Midrashic Reflection — “The Voice from the Mud”

The sages say that when Jeremiah sank, the mud whispered, “I too am creation—do not despise me.” The dust that swallowed him was the same dust that formed Adam; descent became dialogue. In Hebrew thought, even the pit participates in providence—matter remembering its Maker.

Ebed-melech, the Cushite, heard what the king tuned out. Foreign, uncredentialed, unafraid—he moved the palace with compassion. His torn cloth became liturgy in motion, the first theology of tenderness: soft rags rescuing hard truth. God’s deliverance, once again, arrived from the margins.

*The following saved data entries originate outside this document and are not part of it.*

Formula, Space group, Case, Functional, Remark, Result, lab value
TlLi2I3, P-4m2, -, HSE06, -, theoretical band gap 3.7 eV, -
Nb2ReZn, P4/mmm, -, HSEsol, -, density of states within about 0.2 eV of the Fermi level 0.536 states/eV per atom; mean Fermi velocity 4.336 10⁵ m/s; shear modulus (Hill average) 76.89 GPa; Young's modulus (Hill average) 205.7 GPa; elastic constant C11 338.3 GPa; elastic constant C12 162.4 GPa, -
Co3Cr2VTa6, Immm, -, optB86b-vdW, -, theoretical band gap 0.0 eV, -
AlCuTa, Imma, -, r²SCAN, -, lattice constant a 4.915 Å; lattice constant b 5.047 Å; lattice constant c 6.926 Å; density 10.50 g/cm³; mean distance to the nearest neighbour 2.601 Å, -
cristobalite-type PNO, I212121, "-3% (010) biaxial strain, out-of-plane dimension fixed", SCAN, -, theoretical smallest direct gap 6.173 eV, -
PbRaSO6, P312, -, HISS+SOC, without LO-TO splitting, highest zone-center phonon 788 cm⁻¹, -
V2Sn, I4/mmm, at 9 GPa, HSE06, -, volume 15 Å³ per atom, -
LaCdRbF6, P312, -, LDA, -, volume 20 Å³ per atom, -
Cd2GeSiBi4, I-4, under an applied pressure of 3 GPa, r²SCAN, without LO-TO splitting, highest zone-center phonon 313 cm⁻¹, -
W2B, I4/mcm, -0.75% biaxial strain in the (110) plane, AM05, -, theoretical band gap 0.0 eV, "unstrained W2B (I4/mcm): band gap 0 eV (a metal, no gap)"
L12 GaFe3, Pm-3m, -, r2SCAN+rVV10, -, theoretical band gap 0.0 eV, -
PbZn4Te3Se2, C2/m, -, r2SCAN+SOC, -, theoretical band gap 0.0 eV, -
Zn3CdMg2S6, P3m1, -, LDA, -, electron effective mass 0.24 electron masses, -
PtNi3O6, R3, -, BLYP+U, -, largest spin moment on one atom 1.796 μB, -
HgAg2GeS4, I-42m, -3% (001) biaxial strain, LDA, without LO-TO splitting, highest zone-center phonon 384 cm⁻¹, -
zinc-blende CdSe, F-43m, -, r2SCAN+D3(BJ), -, theoretical band gap 1.0 eV, band gap 1.67 eV (zincblende)
Sc4As3S, Cmmm, -2% biaxial strain in the (001) plane, HISS, -, volume 19 Å³ per atom, -
anatase-type zirconium dioxide, -, -, r2SCAN+D3(BJ), -, energy relative to the Pnma structure 0.18 meV/atom, -
Zr2CN4, P-3m1, -, PBEsol, -, elastic constant C13 115.5 GPa; elastic constant C33 320.1 GPa; elastic constant C44 15.08 GPa; Poisson's ratio (Hill average) 0.408; longitudinal speed of sound in a polycrystal 6.676 km/s; transverse speed of sound in a polycrystal 2.633 km/s, -
B8 barium oxide, -, "ε_[1-100] = -1.2%, uniaxial", B3LYP, without LO-TO splitting, highest zone-center phonon 428 cm⁻¹, unstrained BaO (Fm-3m): highest zone-centre phonon 146 cm⁻¹ (infrared TO mode)
In2S3 (indium(III) sulfide), C2/m, -, r²SCAN, -, static dielectric constant 26, "In2S3 (β, I41/amd): static permittivity 13.5 (300 K, n-type)"
Ga2CuAsS2, I-4m2, "ε_[100] = +1%, uniaxial", PBEsol, -, volume 20 Å³ per atom, -
Mo3Nb2, C2/m, -, PET-OMat-S (machine-learned potential), -, shear modulus (Hill average) 72.29 GPa; Young's modulus (Hill average) 195.5 GPa; Poisson's ratio (Hill average) 0.352; longitudinal speed of sound in a polycrystal 5.794 km/s; transverse speed of sound in a polycrystal 2.769 km/s; elastic Debye temperature 362.8 K, "Nb0.4Mo0.6 (alloy, bcc, Im-3m): Debye temperature 429 K (calorimetric)"
Cu2HgGeS2Se2, Fmm2, on the lattice of Cu2HgSnS2Se2, HLE17, -, theoretical band gap 0.3 eV, -
ScBa2O4, I4/mmm, -, AM05, -, formation energy -3.0 eV per atom, -
KSrCO3F, P-6m2, -2% biaxial strain in the (0001) plane, PBEsol, -, "energy relative to the unstrained cell 5.877 meV/atom; mean in-plane stress, positive in tension -2.759 GPa", -
AlGa2InP4, P-42m, -, PBEsol, -, lowest optical phonon at the zone centre (negative if imaginary) 77.75 cm⁻¹; mean electronic relative permittivity 10.26; long-wavelength refractive index (mean over directions) 3.203, -
FeB-type hafnium monosilicide, -, -, PBEsol, -, volume 17 Å³ per atom, volume 16.97 Å³/atom (diffraction)
LaRu2SiAs, I4mm, -, MS-PBEl, -, volume 18 Å³ per atom, -
CdPb4S3Se2, I4mm, +1.5% (110) biaxial strain, MACE-MPA-0 (machine-learned potential), without LO-TO splitting, highest zone-center phonon 219 cm⁻¹, -
Sr4ZnO5, I4, -, PBEsol, -, theoretical band gap 2.6 eV, -
Be2TeSe, Cmmm, -, r²SCAN, -, hole mass (harmonic mean over directions) 0.473 m_e; highest zone-centre vibration of the computed cell 539.0 cm⁻¹; energy of mixing from BeSe and BeTe in the P42/mnm structure 22.16 meV/atom, -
zirconium monosulfide (ZrS) in P4/nmm, no. 129, Sc_{Zr}, substituted fraction x = 1/16 / HSE06 / density of states within about 0.4 eV of the Fermi level 0.473 states/eV per atom
AgF12P2 in P-1, no. 2 / vdW-DF3-opt2 (remark: doubtful: it includes the strain energy of another functional's geometry) / formation energy -2.28 eV per atom
Ir4Ti4Zr5 in I4/m, no. 87, (110) surface plane, slab thickness = 22.4 Å / HSE06 / work function 3.43 eV
S2Sc6Se3Si in C2/m, no. 12, (010) surface plane, slab thickness = 16.8 Å / r²SCAN / mean distance to the nearest neighbour 2.618 Å / distance between the film's outermost nuclei 15.47 Å / shortest distance between two atoms 2.503 Å
AgY4Zn in P4/mmm, no. 123, (110) surface plane, slab thickness = 5.0 Å / PBEsol / surface energy 1.03 J/m²
ZrIrP in P-62m / PBEsol / density of states within about 0.2 eV of the Fermi level 0.703 states/eV per atom / shear modulus (Hill average) 79.60 GPa / Young's modulus (Hill average) 214.4 GPa / elastic constant C11 364.8 GPa / elastic constant C12 170.4 GPa / elastic constant C13 180.7 GPa
Fe3Pt2Ni in C2/m, (100) surface, 12.8 Å film / r2SCAN+rVV10 / work function 5.03 eV
AsSe2 in C2/m, no. 12 / rVV10 / hole mass (harmonic mean over directions) 0.381 m_e
Hf3MnSn2Zr3 in P-62m, no. 189, As_{Sn}, dopant: As, 25% / r²SCAN / lattice constant a 7.756 Å / lattice constant c 3.571 Å / mean distance from the doped site to its 9 nearest neighbours 2.921 Å / change in volume per atom -2.303 %
InN3Sc4 in P63/mmc, no. 194 / vdW-DF2 / density of states within about 0.4 eV of the Fermi level 0.275 states/eV per atom
ordered K0.5Na0.5C in Pnma, no. 62, (010) surface plane, slab thickness = 10.9 Å / r2SCAN+D3(BJ)-ATM / electron affinity 0.75 eV
C4HfMoZr2 in R3m, no. 160, W_{Mo}, substituted fraction x = 1/4 / r²SCAN (remark: doubtful: the cells may differ in a second way, such as a distortion that only some of them made, so their differences needn't come from the stated change) / lattice constant a 3.259 Å / lattice constant c 31.78 Å / mean distance from the doped site to its 6 nearest neighbours 2.219 Å / change in volume per atom 0.330 %
Zn3Al3AsP2S3 in Cm / PET-OMat-S (machine-learned potential) / transverse speed of sound in a polycrystal 3.417 km/s / elastic Debye temperature 410.2 K
C3Si7 in I-4m2, no. 119, v_{Si}⁰ (site 3 of 4), 50 atoms per supercell / mBEEF / density of states within about 0.4 eV of the Fermi level 0.052 states/eV per atom
scheelite-type gadolinium vanadate, (001) surface plane, slab thickness = 11.3 Å / r²SCAN / surface energy 0.82 J/m²
dichromium boride (Cr2B) in Fddd, no. 70, (010) surface plane, slab thickness = 3.6 Å / PBEsol / work function 4.18 eV [measured: Cr2B (Fddd): work function 2.46 eV (extrapolated to 0 K from linear high-temperature dependence)]
ordered GaTe0.25Se0.75 in P21/m, no. 11, v_{Ga}⁰ (site 1 of 4), relative to the pure elements, supercell of 32 atoms / rVV10 / formation energy 2.23 eV
CLu2S3Sc2 in Cmmm, no. 65 / r²SCAN / density of states within about 0.4 eV of the Fermi level 0.288 states/eV per atom / energy of mixing from Sc4CS3 and Lu4CS3 in the Cmmm structure 24.48 meV/atom
F8Ge2V in C2/m, no. 12, Va_{F}⁰ (next to 1 V), 33 atoms per supercell / r2SCAN+D3(BJ) / calculated gap between filled and empty levels 0.000 eV
Ni8N in Fm-3m, (111) surface, 8.2 Å film / HISS / largest spin moment on one atom 0.970 μB
BeCd2SeTe2 in I-4m2, no. 119 / PET-OMat-S (machine-learned potential) / formation energy -0.45 eV per atom
AgGaP2S2Se4 in C2, no. 5 / HSE06+D3 / onset of strong absorption (10 per μm) 3.254 eV / reflectance at 589 nm 23.71 % / refractive index at 589 nm 2.898 / extinction coefficient at 589 nm 0.021 / refractive index at 193 nm 2.568 / extinction coefficient at 193 nm 1.872
LaScSe3 in P21/m, no. 11 / HSE06 / lattice constant a 6.207 Å / lattice constant b 4.185 Å / lattice constant c 10.53 Å / density 5.113 g/cm³ / mean distance to the nearest neighbour 2.733 Å / β of the conventional cell 92.43 °
ordered SrPdSi0.5Ge2.5 in Amm2, no. 38 / TPSS (remark: doubtful: it includes the strain energy of another functional's geometry) / formation energy -0.57 eV per atom
Nb2Mo3 in R-3m / r²SCAN / volume 16.5 Å³ per atom
Ag2SeO4 in Fddd / HSE06 / calculated widest gap near the Fermi level 2.193 eV / calculated gap between filled and empty levels 2.193 eV
InIr2Mg in P4/mmm, no. 123, Ir_{In}⁰, 32 atoms per supercell / r²SCAN / mean outward shift of the defect site's first shell of neighbours -0.062 Å / largest shift of a host atom 0.063 Å
As4K7Nb in Pmn21, no. 31, Sr_{K} (3-fold site), substituted fraction x = 1/14 / HISS / calculated widest gap near the Fermi level 1.017 eV / calculated gap between filled and empty levels 0.558 eV / net spin moment of the cell 1 μB / largest spin moment on one atom 0.071 μB [measured: undoped As4K7Nb (Pmn21): band gap 1.8 eV]
Co2NiPt2 in Amm2, no. 38 / r²SCAN / net magnetic moment 1.10 μB per atom
Al6Au3Sr2 in P-62m, no. 189, (10-10) surface plane, slab thickness = 6.9 Å / r²SCAN / work function 3.43 eV
CoNi2Zn in I4/mmm, (100) surface, 5.3 Å film / r2SCAN+rVV10 / net magnetic moment 0.75 μB per atom
Ba2Sr2P2O in I4/mmm, (100) surface, 7.2 Å film / SevenNet-l3i5 (machine-learned potential) / surface energy 0.60 J/m²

## ClHfS2Tl (space group P2_1/m), [010] axis strained uniaxially by +3%
r2SCAN meta-GGA results
longest distance from S to its first shell of neighbours: 2.629 Å
mean transverse strain: -0.785 %

## Bi2S2Te (space group C2/m), [100] axis strained uniaxially by -0.75%
r2SCAN+D3(BJ) results
longest distance from S to its first shell of neighbours: 2.749 Å
mean transverse strain: 0.265 %

## Cd2Zn4SeS5 (space group P1), +3% uniaxial strain along [001]
r2SCAN meta-GGA results
longest distance from S to its first shell of neighbours: 2.563 Å
mean transverse strain: -0.943 %

## CdHg3STe3 (space group Amm2), +1.6% biaxial strain in the (001) plane
r2SCAN meta-GGA results
longest distance from S to its first shell of neighbours: 2.653 Å
strain normal to the (001) plane: -2.381 %

## sulfurous anhydride (space group Aea2), pressurized to 1 GPa
HSE06+D3 results
longest distance from S to its first shell of neighbours: 1.423 Å

## Mg4STe3 (space group Cm), (001) plane strained biaxially by -2%
r2SCAN meta-GGA results
longest distance from S to its first shell of neighbours: 2.540 Å
strain normal to the (001) plane: 2.314 %

## InGaS2 (space group Pmn21)
r2SCAN meta-GGA results
longest distance from S to its first shell of neighbours: 2.536 Å

## Mg5SSe4 (space group Immm), at 2 GPa
r2SCAN meta-GGA results
longest distance from S to its first shell of neighbours: 2.682 Å
change in volume: -2.688 %

## InS3Sb (space group Cmc2_1), [010] axis strained uniaxially by +2.4%
r2SCAN+D3(BJ) results
remark: doubtful
longest distance from S to its first shell of neighbours: 3.037 Å

## Pb4SSe2Te (space group P2/m), (001) plane strained biaxially by +0.8%
r2SCAN meta-GGA results
longest distance from S to its first shell of neighbours: 3.087 Å
strain normal to the (001) plane: -0.830 %

## Bi2Sb2SSeTe4 (space group Cm), -2% uniaxial strain along [001]
r2SCAN+D3(BJ) results
longest distance from S to its first shell of neighbours: 2.822 Å
mean transverse strain: 0.679 %

## elemental sulfur (space group C222_1)
HSE06+D3 results
longest distance from S to its first shell of neighbours: 2.004 Å

## Cu2Al2S3Te (space group C2), +0.75% biaxial strain in the (100) plane
r2SCAN meta-GGA results
longest distance from S to its first shell of neighbours: 2.354 Å
strain normal to the (100) plane: -0.903 %

## In4S3Se (space group Cm), (100) plane strained biaxially by -0.5%
r2SCAN+D3(BJ) results
longest distance from S to its first shell of neighbours: 2.528 Å
strain normal to the (100) plane: 0.364 %

## AlGaMgS2SeTe (space group P1), (001) plane strained biaxially by -1.6%
r2SCAN meta-GGA results
longest distance from S to its first shell of neighbours: 2.471 Å
strain normal to the (001) plane: 1.987 %

## GeInS3 (space group C2/m), (001) plane strained biaxially by -3%
r2SCAN+D3(BJ) results
longest distance from S to its first shell of neighbours: 2.242 Å
strain normal to the (001) plane: 4.251 %

## Ga2SSe2 (space group Imm2), (001) plane strained biaxially by +1%
r2SCAN meta-GGA results
longest distance from S to its first shell of neighbours: 2.216 Å
strain normal to the (001) plane: -0.880 %

## Sn3S2Se4 (space group Cm), +0.5% biaxial strain in the (001) plane
r2SCAN+D3(BJ) results
longest distance from S to its first shell of neighbours: 2.617 Å
strain normal to the (001) plane: -0.361 %

## Al4S4TeSe (space group Cm), -1.5% biaxial strain in the (100) plane
r2SCAN+D3(BJ) results
longest distance from S to its first shell of neighbours: 2.382 Å
strain normal to the (100) plane: 1.402 %

## marcasite FeS2 (space group Pnnm), -0.75% biaxial strain in the (001) plane
r2SCAN meta-GGA results
longest distance from S to its first shell of neighbours: 2.243 Å
strain normal to the (001) plane: 0.350 %

## As4OS3 (space group P1), (001) plane strained biaxially by -1.5%
r2SCAN+D3(BJ) results
longest distance from S to its first shell of neighbours: 2.309 Å
strain normal to the (001) plane: 1.068 %

## gallium monosulfide (space group Pnnm)
r2SCAN meta-GGA results
longest distance from S to its first shell of neighbours: 2.335 Å

## S2Sn5Te3 (space group Cm), (001) plane strained biaxially by +2%
DFT (PBEsol) results
longest distance from S to its first shell of neighbours: 3.099 Å
strain normal to the (001) plane: -1.932 %

## Cu4S3Se3Zr2 (space group Cm), (001) plane strained biaxially by -4.5%
r2SCAN meta-GGA results
longest distance from S to its first shell of neighbours: 2.793 Å
strain normal to the (001) plane: 3.832 %

## Ag2C3CuN3S3 (space group Cm), (001) plane strained biaxially by +1.2%
r2SCAN meta-GGA results
longest distance from S to its first shell of neighbours: 1.660 Å
strain normal to the (001) plane: -0.545 %

## Mg3SSe2 (space group Immm), pressurized to 2.5 GPa
r2SCAN meta-GGA results
longest distance from S to its first shell of neighbours: 2.661 Å
change in volume: -3.232 %

## anhydrous magnesium sulfate (space group Cmcm)
r2SCAN meta-GGA results
longest distance from S to its first shell of neighbours: 1.496 Å

## V2CuS4 (space group Imm2)
r2SCAN meta-GGA results
longest distance from S to its first shell of neighbours: 2.350 Å

## ScBi2SbS6 (space group P1)
r2SCAN meta-GGA results
longest distance from S to its first shell of neighbours: 3.274 Å

## H4S3SeSr2 (space group Cm), [001] axis strained uniaxially by -2%
r2SCAN+D3(BJ) results
longest distance from S to its first shell of neighbours: 1.342 Å
mean transverse strain: 0.776 %

## LuScIn4S8 (lutetium scandium indium sulfide) (space group C2/m), (010) plane strained biaxially by -3%
r2SCAN meta-GGA results
longest distance from S to its first shell of neighbours: 2.664 Å
strain normal to the (010) plane: 3.879 %

## PbSnSSe (space group P2/m), +1.6% biaxial strain in the (010) plane
r2SCAN meta-GGA results
longest distance from S to its first shell of neighbours: 3.081 Å
strain normal to the (010) plane: -1.173 %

Abram’s Egypt was the same geometry inverted—a pit stretched into pilgrimage. Faith compressed by fear, expanded by grace. He descended narrow (Mitzrayim = “constriction”) and ascended spacious, returning not richer in silver but in sight.

Faith, then, is never born on stable ground. It begins where we sink, not where we stand—where the clay reclaims the breath and exile becomes exegesis.

The pit is not punishment but pedagogy: God teaching dust how to rise.


PARDES: Four Layers of Understanding

Peshat (Plain):
Jeremiah is punished for truth; Abram is tested by travel. Both are rescued through divine intervention.

Remez (Hint):
The pit and the wilderness are mirrors—each a liminal space where God reshapes the soul for its next assignment.

Drash (Interpretive):
Faith is not proved by comfort but by courage. When leaders bury prophets or when fear hides truth, God raises unexpected advocates. The church and the union alike need Ebed-melechs—voices from the edges who act when power hesitates.

Sod (Mystical):
Mud and movement are two faces of the same anointing. The cistern is the womb; the journey is the birth. Each descent writes a hidden Name upon the soul that can only be read after deliverance.


Word Studies

בּוֹר (Bor)Cistern / Pit: also “abyss” or “prison.” A symbol of descent into truth’s silence. To fall into a bor is to face what cannot be avoided.

לֶךְ־לְךָ (Lekh-Lekha)“Go for yourself / go to yourself.” The journey of Abram is inward before outward—obedience as self-revelation.

עֶבֶד מֶלֶךְ (Ebed-Melekh)“Servant of the King.” Ironically, he becomes God’s true servant when royalty fails to serve justice.

מַסָּע (Masá)“Journey.” In Torah literature, every journey is both geographical and spiritual—movement as metamorphosis.